# Assignment
Using the Brexit text below, answer the following questions.
1. On what date did the Prime Minister announce the essence of her "battle plan"?
2. What percentage of electors is said not to have wanted to leave?
3. By what majority of judges did the Supreme Court rule on the use of the Royal Prerogative?

# Provided text
──────────
The Prime Minister finally announced the essence of her Brexit “battle plan” on 24th January but almost immediately had to accept she must publish a White Paper on the plan. The truth of the pithy statement by 19th century German General von Moltke must already be ringing in her ears “no plan of operations extends with any certainty beyond the first contact with the main hostile force.”
The `hostile force’ within the UK represent the 48% of electors who did not want to leave and the enemies without are probably seen by the British Government as the EU27 states – but until recently they were our best friends.
The hostile forces inside the UK are already battering at her plans and have succeeded in forcing change:
· The Supreme Court has ruled - by 8 judges to 3 – that Mrs May cannot use the `Royal Prerogative’ – a relic of the divine rights of mediaeval kings – to trigger the Article 50 notice of intention to leave the EU. Instead an Act of Parliament is required and an exceptionally short draft has now been published.
──────────
# Stored data
Relaxed surfaces of N3Ti4Ir2 (P-3m1)

Miller indices refer to the conventional cell with roughly a = 2.9 Å, c = 13.6 Å. A slab's termination, or an adsorbate's site, needn't be the most stable one. Unless it was free, the lattice is the bulk crystal's, which may come from another functional.

A (0001) slab (2 Ir, 3 N and 4 Ti atoms), relaxed in r2SCAN:
9
Lattice="2.9183 0 0 -1.4592 2.5273 0 0 0 26.1426" pbc="T T F"
Ir 1.459 0.842 7.407
Ti 0 0 9.379
N 0 1.685 10.573
Ti 1.459 0.842 11.802
N 0 0 13.071
Ti 0 1.685 14.34
N 1.459 0.842 15.57
Ti 0 0 16.764
Ir 0 1.685 18.736

A (0001) slab with F added as an adsorbate (1 F, 14 Ir, 21 N and 28 Ti atoms), relaxed in r2SCAN with the first 35 atoms held:
64
Lattice="-1.4592 7.582 0 -7.2958 2.5273 0 0 0 26.1426" pbc="T T F"
Ir -1.459 0.842 6.157
Ir -5.837 3.37 6.157
Ir -2.918 3.37 6.157
Ir -7.296 5.897 6.157
Ir -4.377 5.897 6.157
Ir -1.459 5.897 6.157
Ir -5.837 8.424 6.157
Ti 0 0 8.129
Ti -4.377 2.527 8.129
Ti -1.459 2.527 8.129
Ti -5.837 5.055 8.129
Ti -2.918 5.055 8.129
Ti -7.296 7.582 8.129
Ti -4.377 7.582 8.129
N -2.918 1.685 9.323
N -7.296 4.212 9.323
N -4.377 4.212 9.323
N -1.459 4.212 9.323
N -5.837 6.74 9.323
N -2.918 6.74 9.323
N -7.296 9.267 9.323
Ti -1.459 0.842 10.552
Ti -5.837 3.37 10.552
Ti -2.918 3.37 10.552
Ti -7.296 5.897 10.552
Ti -4.377 5.897 10.552
Ti -1.459 5.897 10.552
Ti -5.837 8.424 10.552
N 0 0 11.821
N -4.377 2.527 11.821
N -1.459 2.527 11.821
N -5.837 5.055 11.821
N -2.918 5.055 11.821
N -7.296 7.582 11.821
N -4.377 7.582 11.821
Ti -2.925 1.691 13.085
Ti -7.296 4.212 13.091
Ti -4.379 4.219 13.08
Ti -1.464 4.208 13.08
Ti -5.828 6.742 13.085
Ti -2.912 6.737 13.08
Ti -7.298 9.258 13.085
N -1.457 0.844 14.323
N -5.839 3.371 14.323
N -2.916 3.365 14.314
N -7.296 5.895 14.323
N -4.382 5.897 14.314
N -1.457 5.901 14.314
N -5.837 8.425 14.321
Ti -4.372 2.529 15.514
Ti -2.918 5.055 15.491
Ti -7.3 7.586 15.514
Ti -4.378 7.577 15.515
Ti -7.294 2.547 15.555
Ti -1.443 2.516 15.555
Ti -5.854 5.047 15.554
Ir -2.962 1.685 17.464
Ir -7.295 4.211 17.469
Ir -4.338 4.228 17.459
Ir -1.492 4.239 17.459
Ir -2.925 6.697 17.459
Ir -5.815 6.777 17.464
Ir -7.273 9.229 17.464
F -7.295 4.205 19.462

A (0001) slab with F added as an adsorbate (1 F, 14 Ir, 21 N and 28 Ti atoms), relaxed in r2SCAN with the first 35 atoms held:
64
Lattice="-1.4592 7.582 0 -7.2958 2.5273 0 0 0 26.1426" pbc="T T F"
Ir -1.459 0.842 6.157
Ir -5.837 3.37 6.157
Ir -2.918 3.37 6.157
Ir -7.296 5.897 6.157
Ir -4.377 5.897 6.157
Ir -1.459 5.897 6.157
Ir -5.837 8.424 6.157
Ti 0 0 8.129
Ti -4.377 2.527 8.129
Ti -1.459 2.527 8.129
Ti -5.837 5.055 8.129
Ti -2.918 5.055 8.129
Ti -7.296 7.582 8.129
Ti -4.377 7.582 8.129
N -2.918 1.685 9.323
N -7.296 4.212 9.323
N -4.377 4.212 9.323
N -1.459 4.212 9.323
N -5.837 6.74 9.323
N -2.918 6.74 9.323
N -7.296 9.267 9.323
Ti -1.459 0.842 10.552
Ti -5.837 3.37 10.552
Ti -2.918 3.37 10.552
Ti -7.296 5.897 10.552
Ti -4.377 5.897 10.552
Ti -1.459 5.897 10.552
Ti -5.837 8.424 10.552
N 0 0 11.821
N -4.377 2.527 11.821
N -1.459 2.527 11.821
N -5.837 5.055 11.821
N -2.918 5.055 11.821
N -7.296 7.582 11.821
N -4.377 7.582 11.821
Ti -2.922 1.685 13.08
Ti -7.294 4.215 13.08
Ti -4.377 4.212 13.096
Ti -1.46 4.217 13.084
Ti -5.84 6.737 13.084
Ti -2.917 6.736 13.08
Ti -7.292 9.266 13.084
N -1.459 0.842 14.31
N -5.835 3.372 14.323
N -2.921 3.37 14.323
N -7.294 5.896 14.319
N -4.376 5.895 14.323
N -1.461 5.896 14.319
N -5.837 8.427 14.319
Ti -7.293 2.529 15.506
Ti -1.462 2.529 15.506
Ti -7.296 7.582 15.52
Ti -4.378 7.578 15.506
Ti -4.366 2.522 15.551
Ti -5.847 5.047 15.551
Ti -2.92 5.067 15.551
Ir -2.844 1.635 17.459
Ir -7.376 4.172 17.459
Ir -4.377 4.212 17.464
Ir -1.445 4.207 17.459
Ir -5.839 6.754 17.459
Ir -2.913 6.829 17.459
Ir -7.308 9.258 17.459
F -1.459 0.842 19.284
──────────
# Reply
1. 24th January.
2. 48%.
3. 8 judges to 3.